Adarand Constructors, Inc. v. Pena

Justice Souter, with whom Justice Ginsburg and Justice Breyer join,

dissenting.

As this case worked its way through the federal courts prior to the grant of certiorari that brought it here, petitioner Adarand Constructors, Inc., was understood to have raised only one significant claim: that before a federal agency may exceed the goals adopted by Congress in implementing a race-based remedial program, the Fifth and Fourteenth Amendments require the agency to make specific findings of *265discrimination, as under Richmond v. J. A. Croson Co., 488 U. S. 469 (1989), sufficient to justify surpassing the congressional objective. See 16 F. 3d 1537, 1544 (CA10 1994) (“The gravamen of Adarand’s argument is that the CFLHD must make particularized findings of past discrimination to justify its race-conscious SCC program under Croson because the precise goals of the challenged SCC program were fashioned and specified by an agency and not by Congress”); Adarand Constructors, Inc. v. Skinner, 790 F. Supp. 240, 242 (Colo.1992) (“Plaintiff’s motion for summary judgment seeks a declaratory judgment and permanent injunction against the DOT, the FHA and the CFLHD until specific findings of discrimination are made by the defendants as allegedly required by City of Richmond v. Croson”); cf. Complaint ¶28, App. 20 (federal regulations violate the Fourteenth and Fifteenth Amendments by requiring “the use of racial and gender preferences in the award of federally financed highway construction contracts, without any findings of past discrimination in the award of such contracts”).

Although the petition for certiorari added an antecedent question challenging the use, under the Fifth and Fourteenth Amendments, of any standard below strict scrutiny to judge the constitutionality of the statutes under which respondents acted, I would not have entertained that question in this case. The statutory scheme must be treated as constitutional if Fullilove v. Klutznick, 448 U. S. 448 (1980), is applied, and petitioner did not identify any of the factual premises on which Fullilove rested as having disappeared since that case was decided.

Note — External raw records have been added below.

Computed properties of Ta12AlSi5C6 (P-62m)

This crystal was built from Nb2AlC (P63/mmc) by replacing 83.3% of the Al by Si in an ordered pattern, then replacing Nb by Ta.

How was it computed?
VASP relaxed the cell in r2SCAN, with PBE PAW potentials (C, Al, Si, Ta_pv), a 520 eV cutoff, Gaussian smearing of 0.1 eV. A copy was also relaxed with the machine-learned potential PET-OMAD-S.

Computing times, on virtual CPUs of a shared Intel Xeon server
Method | k-points | One run
r2SCAN (VASP) | 6×6×2 | not given
r2SCAN (GPAW) | 6×6×2 | 6.6 min on 8 CPUs
OFR2 (VASP) | 6×6×2 | not given
PET-OMAD-S | n/a | under 1 s on 1 CPU
One run is the wall time to compute the 24-atom cell from scratch, at fixed geometry with those k-points, plus any analysis of its bands, orbitals and charges, which differs between methods.

The formation energy's elemental references include diamond-cubic C. The density of states is a broadened average over interpolated bands, and can be 20% or more from the value at the Fermi level itself.

Where are the atoms?
The crystal is hexagonal, P-62m (No. 189), with a = 5.518 Å, c = 12.577 Å. Its sites are C 6i (0, 0.6678, 0.2536); Si 2c (1/3, 2/3, 0), 3g (0, 0.3327, 1/2); Al 1a (0, 0, 0); Ta 4h (1/3, 2/3, 0.3506), 2e (0, 0, 0.3485), 6i (0, 0.3396, 0.1584).

What is known of its stability?
At 0 K, PET-OMAD-S finds no imaginary vibration at the zone centre.

What does the calculation predict?
Property | Method and value
Formation energy (eV/atom) | r2SCAN gives −0.569, PET-OMAD-S gives −0.590
Volume per atom (Å³) | r2SCAN gives 13.82, PET-OMAD-S gives 13.63
Bulk modulus (GPa) | PET-OMAD-S gives 205
Density of states within 0.4 eV of E_F (states/eV per atom) | r2SCAN gives 0.33

It has no band gap in r2SCAN, and the states at the Fermi level are mainly Ta d.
Tetragonal KLiCdS2 from first principles

KLiCdS2 was built from KLiZnS2 (I-4m2) by replacing Zn by Cd.

Method
The geometry is from HSE06 (VASP, 520 eV cutoff) under symmetry constraints. Values from r2SCAN (VASP) and the machine-learned potential PET-MAD-S 1.6 follow a separate relaxation.

Computing times, on virtual CPUs of a shared AMD EPYC server
Method | k-points | One run
HSE06 (VASP) | 4×4×4 | 5.6 min on 2 CPUs
r2SCAN (VASP) | 7×7×7 | 3.5 min on 1 CPU
r2SCAN+rVV10 (VASP) | 7×7×7 | 6.2 min on 1 CPU
TASK (VASP) | 7×7×7 | 19 min on 1 CPU
B1WC (VASP) | 4×4×4 | 1.9 min on 4 CPUs
HSE06+BSE (VASP) | 8×8×8 | 38 min on 16 CPUs
PET-MAD-S 1.6 | n/a | under 1 s on 1 CPU
One run is the wall time to compute the 5-atom cell from scratch, at fixed geometry with those k-points, plus any analysis of its bands, orbitals and charges, which differs between methods. Semilocal runs correct the energies, forces and stresses of HSE06 (VASP) for a coarse k-mesh, and a single run's time leaves them out. The time of a method with +BSE in its name includes its semilocal bands and screening, but not the run whose gap it borrows.

The formation energy's elemental references include the S8 molecule. The HSE06 k-mesh is coarse, which can put its gap about 0.05 eV off.

Structure
The crystal is tetragonal (I-4m2). Its primitive cell in JSON:
{"lattice_angstrom": [[-4.1597, 0.0, 0.0], [0.0, 4.1597, 0.0], [2.0799, -2.0799, -6.8244]], "species": ["Li", "S", "S", "K", "Cd"], "fractional": [[0.25, 0.75, 0.5], [0.6433, 0.6433, 0.2866], [0.3567, 0.3567, 0.7134], [0.0, 0.0, 0.0], [0.75, 0.25, 0.5]]}

Properties
Band gap (eV): HSE06 gives 2.96, r2SCAN gives 2.46
Formation energy (eV/atom): HSE06 gives −1.124, r2SCAN gives −1.225, PET-MAD-S 1.6 gives −1.253
Volume per atom (Å³): HSE06 gives 23.62, r2SCAN gives 23.30, PET-MAD-S 1.6 gives 23.28
Bulk modulus (GPa): PET-MAD-S 1.6 gives 27

In HSE06 the gap is direct; the valence edge is mainly S p; the conduction edge is mainly S s and Cd s. Local-orbital LDA in the program SIESTA disagrees on the volume per atom, giving 21.31 Å³. TASK in the program VASP disagrees on the band gap, giving 3.73 eV. Excitons were added by the Bethe-Salpeter equation (HSE06+BSE, in VASP), on r2SCAN bands moved rigidly to the gap of HSE06. The equation's k-mesh and limited bands can put its refractive index 5% off, or 10% near the absorption edge. HSE06's gap is often 1 to 3 eV too narrow in a wide-gap crystal, and about 1 eV in a thin film, which puts the excitons too low by as much, and an index up to 15% too high. In HSE06+BSE, the mean refractive index at 589 nm is 2.41.

Stability
At 0 K, PBEsol in the program Quantum ESPRESSO finds no imaginary vibration at the zone centre.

CsRbGeBr3Cl (I4mm)

This crystal was built from CsRbGeBr4 (I4mm) by replacing 25% of the Br by Cl in an ordered pattern.

The geometry is from HSE06 (our DFT code, 420 eV cutoff) under symmetry constraints. Values from r2SCAN (our DFT code) and the machine-learned potential PET-MAD-S 1.6 follow a separate relaxation.

Computing times, on virtual CPUs of a shared AMD EPYC server
Method | k-points | One run
HSE06 (our DFT code) | 5×5×5 | 45 s on 4 CPUs
r2SCAN (our DFT code) | 5×5×5 | 47 s on 1 CPU
SCAN (GPAW) | 5×5×5 | not given
HISS (our DFT code) | 3×3×3 | 65 s on 1 CPU
PET-MAD-S 1.6 | n/a | under 1 s on 1 CPU
One run is the wall time to compute the 7-atom cell from scratch, at fixed geometry with those k-points, plus any analysis of its bands, orbitals and charges, which differs between methods. Semilocal runs correct the energies, forces and stresses of HISS (our DFT code) for a coarse k-mesh, and a single run's time leaves them out.

A machine-learned potential finds that this structure, once disturbed, distorts and gains at least 7 meV per atom. The formation energy's elemental references include the Br2 molecule.

The crystal is tetragonal (I4mm). Its primitive cell in POSCAR format:
CsRbGeBr3Cl
1.0
1.572 -3.5659 3.897
-1.572 3.5659 3.897
-6.4159 -7.0873 0
Ge Cl Br Rb Cs
1 1 3 1 1
Direct
0.636 0.364 0.7281
0.4869 0.5131 0.0263
0.8009 0.1991 0.3983
0.6426 0.8574 0.7148
0.1426 0.3574 0.7148
0.2858 0.7142 0.4284
0.0003 0.9997 0.9994

Cs has 5 Br at 3.48 to 3.71 Å; Ge has 5 Br at 2.76 to 2.88 and 1 Cl at 2.60 Å.

Property | HSE06 | r2SCAN | PET-MAD-S 1.6
Band gap (eV) | 1.80 | 1.36 | n/a
Formation energy (eV/atom) | −1.442 | −1.565 | −1.576
Volume per atom (Å³) | 37.88 | 37.17 | 37.18
Harmonic-mean electron mass (m_e) | n/a | 0.200 | n/a
Harmonic-mean hole mass (m_e) | n/a | 0.16 | n/a

In HSE06 the gap is direct.

At 0 K, HSE06 finds it unstable, with imaginary vibration at the zone centre (down to 64i cm⁻¹), though PBEsol in our DFT code finds no imaginary vibration at the zone centre.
Crystal record: MgHgS2 (R3m)

The starting structure is that of HgTe (F-43m), with half of the Hg replaced by Mg and Te replaced by S in one ordered arrangement.

The geometry is from PBE (VASP, 450 eV cutoff) under symmetry constraints. Single-point runs followed with the hybrid HSE06@PBE (GPAW) and GLLB-SC (GPAW). Values from the machine-learned potential PET-OMat-S follow a separate relaxation.

Computing times, on virtual CPUs of a shared server
Method | k-points | One run
PBE (VASP) | 8×8×8 | not given
GLLB-SC (GPAW) | 8×8×8 | 4 min on 2 CPUs
HSE06@PBE (GPAW) | 5×5×5 | 12 min on 2 CPUs
PET-OMat-S | n/a | under 1 s on 1 CPU
One run is the wall time to compute the 4-atom cell from scratch, at fixed geometry with those k-points, plus any analysis of its bands, orbitals and charges, which differs between methods.

Spin-orbit coupling is left out of the properties listed below, though the crystal holds Hg. The formation energy's elemental references include the S8 molecule.

The crystal is trigonal (R3m). Its primitive cell in JSON:
{"lattice_angstrom": [[-2.0728, 3.5902, 0.0], [2.0728, 3.5902, 0.0], [-2.0728, -1.1967, -6.701]], "species": ["Mg", "S", "S", "Hg"], "fractional": [[0.502, 0.9959, 0.4939], [0.87, 0.26, 0.39], [0.3793, 0.2414, 0.8622], [0.9987, 0.0026, 0.0039]]}

Mg has 4 S at 2.47 to 2.49 Å; Hg has 4 S at 2.58 to 2.59 Å.

Property | Method and value
Band gap (eV) | PBE gives 0.73, HSE06@PBE gives 1.61, GLLB-SC gives 1.76
Formation energy (eV/atom) | PBE gives −0.760, PET-OMat-S gives −0.763
Volume per atom (Å³) | PBE gives 24.93, PET-OMat-S gives 24.95
Bulk modulus (GPa) | PBE gives 53, PET-OMat-S gives 52
Harmonic-mean electron mass (m_e) | PBE gives 0.111, GLLB-SC gives 0.161
Harmonic-mean hole mass (m_e) | PBE gives 0.29, GLLB-SC gives 0.41

In PBE the gap is direct; the valence edge is mainly S p; the conduction edge is mainly Hg s and S s.

At 0 K, PBE finds no imaginary vibration at the zone centre.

Y2Cr17C3 (R-3m)

The starting structure is that of Y2Fe17C3 (R-3m), with Fe replaced by Cr.

Method
VASP relaxed the atoms and the lattice in PBE, with PBE PAW potentials (C, Cr_pv, Y_sv), a 520 eV cutoff, Gaussian smearing of 0.1 eV and 4×4×4 k-points along the computed cell's own vectors. The spins are collinear and spin–orbit coupling is left out, so no moment has an orbital part. An atom's moment is the part within a sphere round it, so the atoms' moments needn't add up to the cell's.

Computing times, on virtual CPUs of a shared Intel Xeon server
Method | k-points | Work | Runs | Total CPU time
PBE (VASP) | 4×4×4 | 1 cell of 22 atoms, relaxed | 3 | 2.2 h
A total includes any relaxation, mostly from another method's geometry, and further runs for band edges, spin states, other properties or references, whose cells and meshes can differ.

The PBE formation energy is against the pure elements, each relaxed by the same method, and has no fitted corrections. In a test on known compounds, such values lay typically 0.05 eV per atom from measured enthalpies, and over 0.18 in one case of ten. It doesn't show whether the crystal is stable against other compounds.

Results
Net spin moment of the 22-atom cell: PBE gives 0.00 μB
Formation energy: PBE gives 0.008 eV/atom
Volume: PBE gives 12.53 Å³ per atom

In PBE the state given has no atom with a moment of 0.1 μB or more, and no gap or one of under 0.1 eV. Its spins started with sizes of 3 μB on Cr. The crystal was relaxed from a start with parallel spins. No antiparallel start was tried, and one might keep its moments. The relaxation kept the symmetry of the atoms and their starting spins. Any distortions of under 0.02 Å were then averaged out.

Structure
The crystal is trigonal (R-3m). Its 22-atom cell in POSCAR format:
Y2Cr17C3
1.0
4.3487 2.5107 4.2083
-4.3487 2.5107 4.2083
0 -5.0214 4.2083
C Cr Y
3 17 2
Direct
0.5 0.5 0
0.5 0 0.5
0 0.5 0.5
0 0 0.5
0 0.5 0
0.5 0 0
0.2813 0.7187 0
0.7187 0 0.2813
0 0.2813 0.7187
0.2813 0 0.7187
0 0.7187 0.2813
0.7187 0.2813 0
0.338 0.338 0.8634
0.338 0.8634 0.338
0.8634 0.338 0.338
0.662 0.662 0.1366
0.662 0.1366 0.662
0.1366 0.662 0.662
0.9072 0.9072 0.9072
0.0928 0.0928 0.0928
0.6501 0.6501 0.6501
0.3499 0.3499 0.3499

Spin moments in μB, in the same order of atoms:
PBE: 0.00 0.00 0.00 0.00 0.00 0.00 0.00 0.00 0.00 0.00 0.00 0.00 0.00 0.00 0.00 0.00 0.00 0.00 0.00 0.00 0.00 0.00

As the Court’s opinion explains in detail, the scheme in question provides financial incentives to general contractors to hire subcontractors who have been certified as disadvantaged business enterprises (DBE’s) on the basis of certain race-based presumptions. See generally ante, at 206-208. These statutes (or the originals, of which the current ones are reenactments) have previously been justified as provid*266ing remedies for the continuing effects of past discrimination, see, e. g., Fullilove, supra, at 465-466 (citing legislative history describing SBA § 8(a) as remedial); S. Rep. No. 100-4, p. 11 (1987) (Committee Report stating that the DBE provision of STURAA was “necessary to remedy the discrimination faced by socially and economically disadvantaged persons”), and the Government has so defended them in this case, Brief for Respondents 33. Since petitioner has not claimed the obsolescence of any particular fact on which the Fullilove Court upheld the statute, no issue has come up to us that might be resolved in a way that would render Fulli-love inapposite. See, e. g., 16 F. 3d, at 1544 (“Adarand has stipulated that section 502 of the Small Business Act . . . satisfies the evidentiary requirements of Fullilove”)’, Memorandum of Points and Authorities in Support of Plaintiff’s Motion for Summary Judgment in No. 90-C-1413 (D. Colo.), p. 12 (Fullilove is not applicable to the case at bar because “[f]irst and foremost, Fullilove stands for only one proposition relevant here: the ability of the U. S. Congress, under certain limited circumstances, to adopt a race-base[d] remedy”).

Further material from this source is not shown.